KUALA LUMPUR, Dec 11 -- The International Air Transport Association (IATA) has cut its 2019 net profit forecast for the industry to US$25.9 billion from US$28 billion but expects it to improve to US$29.3 billion next year, amid better passenger numbers and freight.
If achieved, 2020 will mark the industry’s 11th consecutive year in the black, it said.
“Slowing economic growth, trade wars, geopolitical tensions and social unrest, plus continuing uncertainty over Brexit all came together to create a tougher-than-anticipated business environment for airlines, yet the industry managed to achieve a decade in the black, as restructuring and cost-cutting continued to pay dividends.
“The big question for 2020 is how capacity will develop, particularly when the grounded 737 MAX aircraft returns to service and delayed deliveries arrive,” said IATA’s director general and chief executive officer, Alexandre de Juniac in a statement today.
Elaborating on the performance drivers for 2020, he said global gross domestic product (GDP) is forecast to expand by 2.7 per cent in 2020 versus 2.5 per cent in 2019.
“World trade growth is expected to rebound to 3.3 per cent from 0.9 per cent in 2019, as election-year pressures in the United States contribute to reduce trade tensions. Growth is supported by actions from central banks as well as easing fiscal policy,” he said.
Meanwhile, revenue passenger kilometres (RPKs) are expected to grow by 4.1 per cent in 2020, in line with the 4.2 per cent growth in 2019.
Available seat kilometers (ASKs) are forecast to grow by 4.7 per cent in 2020 as aircraft deliveries rise significantly, causing load factors to slide to 82 per cent from 82.4 per cent in 2019.

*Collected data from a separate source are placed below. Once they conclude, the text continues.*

Estimates from a network trained on simulations (not simulated directly)

compound	symmetry	system	theory	remark	result
Cs2YPuS4	P2/m, monoclinic	-	ML-r2SCAN	-	static dielectric constant 13.3
Zn9P12Se2S	P2/c	S and Zn on each other's sites, charge: 0	ML-r2SCAN	-	total energy change on exchanging the positions of two nearby atoms 3.69 eV
Zn0.75Mg0.25Te/In0.375Al0.25Ga0.375As0.5625P0.4375 heterojunction on a (001) InP substrate	-	-	ML-HSE06+SOC	this method failed a lab check	VBM of Zn0.75Mg0.25Te relative to In0.375Al0.25Ga0.375As0.5625P0.4375 0.16 eV
PbB5O7F3	Cmc21, orthorhombic	-	ML-r2SCAN	-	static dielectric constant 7.8
LaAlSeO3F4	P-1, triclinic	-	ML-HSE06	-	ε_∞ 2.65
Na2Sr3Si8Hg3Pb8	C2/m, monoclinic	-	ML-r²SCAN+U+rVV10	-	unscreened plasma frequency 2.53 eV
Na4NpSe5	I4/m	(001) surface	ML-r2SCAN	-	r²SCAN ΔE_ads(N) 1.86 eV
amorphous Ta43Mg34Si12Sn11 oxide	-	-	ML-r2SCAN	a learned potential made the glass	static relative permittivity ε_r 13.5
Ga2HgSeS	P-3m1, trigonal	-	ML-r²SCAN+rVV10	-	ΔH_f -0.53 eV atom⁻¹
Na2SnS3	C2/c, monoclinic	-	ML-HSE06	-	predicted energy band gap 2.51 eV
trigonal ZrS2(0001) covered by cubic AlAs(111)B	-	-	ML-r²SCAN+rVV10 with HSE06 band edges	-	VBM of AlAs relative to ZrS2 1.05 eV
Y7Ge (100) surface	P21/c, monoclinic	-	ML-r2SCAN	-	workfunction 3.01 eV
NaTaO3/LaAl0.5Sc0.5O3 heterojunction on a (001) Y0.5Bi0.5ScO3 substrate	-	-	an ML model of a dielectric-dependent hybrid+SOC	this method failed a lab check	CBM of LaAl0.5Sc0.5O3 relative to NaTaO3 2.20 eV
KCr(C2O4)2·2H2O	C2/m, monoclinic	-	ML-r²SCAN+rVV10	without LO-TO splitting	highest optical phonon frequency at Γ 3313 cm-1
ZnGa9Al2	P4/mmm	-	ML-r2SCAN	-	unscreened plasma frequency 9.73 eV
W2B/ZnS(110) Schottky contact	-	-	ML-r2SCAN	-	interfacial energy 2.09 J/m^2
BaLa2PtO5	P4/mbm, tetragonal	magnesium substitutional on lanthanum	ML-HSE06	further charges may be stable	acceptor level (0/−1) above E_v 0.38 eV
HfAlTaOx glass (Hf:Al:Ta = 58:32:10)	-	-	ML-r²SCAN+rVV10	a learned potential made the glass	ρ 7.80 g/cm³
ScAg4/AlGaN2(0001) Schottky contact	-	-	ML-r2SCAN	-	interfacial energy 0.71 J/m^2
Mg3Te18Pd4Pt5	P-1, triclinic	-	ML-OFR2	-	ΔH_f -0.44 eV atom⁻¹
β-Al0.5In0.25Ga1.25O3/β-AlIn0.5Ga0.5O3 heterojunction on a (010) β-Al0.75In0.5Ga0.75O3 substrate	-	-	an ML model of a dielectric-dependent hybrid+SOC	this method failed a lab check	VBM of β-Al0.5In0.25Ga1.25O3 relative to β-AlIn0.5Ga0.5O3 0.18 eV
Ta3Cr6GeP2	Imm2, orthorhombic	-	ML-PBEsol	-	G 130 GPa
Hf2Pt3Fe (10-11) surface	R-3m, rhombohedral	-	ML-r2SCAN	-	E_surf 2.09 J/m^2
V2WO8	Cm	Br on O's site	ML-HSE06	further charges may be stable	donor level (+1/0) above E_v 2.09 eV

Machine-learning estimates for materials that may not exist.

SiGe2O6 (No. 15), (001) surface plane | ML-RPBE | adsorption energy of O by RPBE 3.1 eV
# Values estimated by a neural network for possibly hypothetical materials (not simulated directly)

Formula & Symmetry & Case & Functional & Remark & Result \\
\hline
Sb$_2$H$_8$Cl$_3$CuTe & P$\bar{1}$, No. 2 & - & ML-r²SCAN+rVV10 & - & hole mass 2.5 m_e \\
amorphous W–Si–N–O (40 at.% W, 32 at.% Si, 18 at.% N and 10 at.% O, 2.655 g/cm3) & - & - & ML-r²SCAN+rVV10 & a learned potential made the glass & formation energy -0.3 eV/atom \\
Ag$_3$CuF$_8$ & C222, No. 21 & - & ML-DFT (r2SCAN) & - & formation energy -1.4 eV per atom \\
amorphous Ta51Al26Te23 oxide & - & - & ML-r²SCAN+rVV10 & a learned potential made the glass & density 6.2 g/cm³ \\
Sc2CuZn7 & P-4m2 & - & ML-DFT (r2SCAN) & - & plasma frequency 5.8 eV \\
FePt2SbO8 & Immm & - & ML-r²SCAN+U & - & formation energy -1.2 eV per atom \\
amorphous titanium germanium oxide (Ge/(Ti+Ge) = 0.42) & - & - & ML-r²SCAN+rVV10 & a learned potential made the glass & formation energy -2.6 eV/atom \\
Y3SnTe2 & C2/c & (010) surface & ML-r²SCAN+rVV10 & - & work function 3.3 eV \\
amorphous Ba-Al-O-N (cation ratio Ba:Al = 53:47, N/(N+O) = 0.34) & - & - & ML-r²SCAN+rVV10 & a learned potential made the glass & density 4.7 g/cm³ \\
TaC on a ZnO(000$\bar{1}$) substrate & - & - & ML-DFT (r2SCAN) & - & interface energy -1.8 J/m² \\
K$_6$CaYH$_5$F$_6$ & P2$_1$/c, No. 14 & - & ML-DFT (r2SCAN) & - & hole mass 10 m_e \\
Cd6Bi14MoPb3O36 & Ccce & (111) surface & ML-DFT (r2SCAN) & - & ionization potential 5.4 eV \\
AcCdGa$_3$ & I$\bar{4}$m2, No. 119 & - & ML-DFT (r2SCAN) & - & resistivity at 300 K 25 μΩ cm \\
Ti$_2$Nb$_5$Ga$_3$Al$_{20}$ & Cmmm, No. 65 & - & ML-DFT (r2SCAN) & - & plasma frequency 2.7 eV \\
Fr$_2$Se$_2$ & Immm, No. 71 & - & ML-r²SCAN and r²SCAN+rVV10 & - & electronic permittivity 3.4 \\
KTl$_3$F$_6$ & Fm$\bar{3}$m, No. 225 & - & ML-DFT (r2SCAN) & - & formation energy -2.2 eV per atom \\
Ta$_2$AlCr$_3$P$_4$ & C2, No. 5 & - & ML-r²SCAN+rVV10 & - & predicted band gap 0.0 eV \\
amorphous Ge–As–P–Se (28 at.% Ge, 8 at.% As, 6 at.% P and 58 at.% Se) & - & - & ML-r²SCAN+rVV10 & a learned potential made the glass & Young's modulus 18 GPa \\
Si$_5$CN$_2$O$_4$ & C2/m, No. 12 & - & ML-DFT (r2SCAN) & - & formation energy -2.0 eV per atom \\
Sc3Tc on amorphous Al2O3 with 4.5 O/nm² between them & - & - & ML-DFT (r2SCAN) & a learned potential made the glass & unrelaxed work of separation 3.3 J/m² \\
Zr$_9$S$_2$(001) (I4$_1$/amd) on OsSi(100) (P2$_1$3) & - & - & ML-r²SCAN+rVV10 with HSE06 band edges & this method failed a lab check & electron barrier 0.6 eV \\
NaPbF$_4$ & P4/mmm, No. 123 & (101) face & ML-DFT (r2SCAN) & - & ionization potential 7.5 eV \\
NaIn(IO3)4 & P21/c & - & ML-r²SCAN+rVV10 & - & hole mass 5 m_e \\
Fe$_{11}$Mo$_6$O$_{32}$ & P$\bar{4}$2m, No. 111 & - & ML-hybrid DFT (HSE06) & - & predicted band gap 0.6 eV \\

Estimates from a network trained on simulations for known or invented materials (not first-principles results):

ML-r2SCAN+rVV10 run on CsGdInTeSe5 (space group P21/c) finished: vibrational free energy (50 K) = 19.5 meV/atom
1. SrBi2HfO6 in R3: ML-r²SCAN G-modulus 21 GPa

| Crystal | Space group | System | Method | Remark | Result |
|---|---|---|---|---|---|
| SiTeSe | P21/c | - | an ML model of an optimally tuned hybrid with spin-orbit coupling | - | predicted band gap Eg 2.90 eV |
| cubic Rb6NiBr8 | Fm-3m | - | ML-r2SCAN+U+rVV10 | - | mh* 11.4 m_0 |
| pyrochlore-type La2Zr2O7(110) with a hexagonal YSF(10-10) overlayer | - | - | ML-r2SCAN+rVV10 | this method failed a lab check | ideal work of separation 0.96 J m⁻² |
| rhombohedral Ba2Ta15O32 | R-3 | - | ML-r2SCAN | - | predicted band gap Eg 0.00 eV |
| rhombohedral ScMg2Au2Zn2 | R-3m | - | ML-r2SCAN | - | shear modulus μ 32.9 GPa |
| amorphous Si55Sr45 oxynitride with 42% N | - | - | ML-r2SCAN+rVV10 | a learned potential made the glass | Young's modulus of elasticity 87 GPa |
| orthorhombic In2SnO5 | Cmcm | oxygen-site nitrogen (N_O) | ML-HSE06 | further charges may be stable | (0/+1) thermodynamic transition level above the valence band edge 0.81 eV |
| monoclinic C2H4K2N2S5 | P21/c | - | ML-r2SCAN+rVV10 | - | mh* 5.3 m_0 |
| triclinic KEuSiS4 | P-1 | (111)-oriented surface | ML-r2SCAN+D4 | - | E_surf 0.29 J m⁻² |
| tetragonal LiZnPS4 | I-4 | (102)-oriented surface | ML-r2SCAN | - | E_surf 0.35 J m⁻² |
| Nb | Im-3m | dilute P solute | ML-r2SCAN | - | impurity solution energy relative to its pure element -1.41 eV |
| Pd3Pb on Ga2AsP(001) | - | - | ML-r2SCAN with HSE06 band edges | this method failed a lab check | Schottky barrier to the conduction band 1.17 eV |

This will maintain pressure on yields, which are expected to slide 1.5 per cent after falling 3.0 per cent in 2019, said IATA.
Passenger revenues -- excluding ancillaries -- are expected to reach US$581 billion, up 2.5 per cent from US$567 billion in 2019, it said.
Cargo traffic is also expected to rebound moderately with a two per cent growth in 2020.
“Yields will continue to slide with a 3.0 per cent decline forecast for 2020 -- an improvement from a 5.0 per cent decline in 2019,” it said, adding that cargo revenues are expected to slip with expected revenues totalling US$101.2 billion, down by 1.1 per cent from 2019.
On regional outlook, IATA said Africa, Middle East and Latin America are all expected to lose money in 2019, with carriers in Latin America returning to profit in 2020 as regional economies strengthen.
North American airlines continue to lead in financial performance, accounting for 65 per cent of industry profits in 2019 and around 56 per cent of aggregate earnings in 2020, it said.
“Asia-Pacific carriers will be helped by the modest recovery in world trade and air cargo, showing a US$6.0 billion net profit in 2020 (up from US$4.9 billion in 2019) for a 2.2 per cent net margin.”
IATA said Asia remains the manufacturing centre of the world and revenues from transporting many of those goods will account for a significant proportion of sales for many of the region’s airlines.
“But the trade war is assumed just to be on hold, trade tariffs are not reversed. Consequently, the rise in trade and cargo volumes is moderate, with net profit per passenger anticipated to be US$3.34,” it added.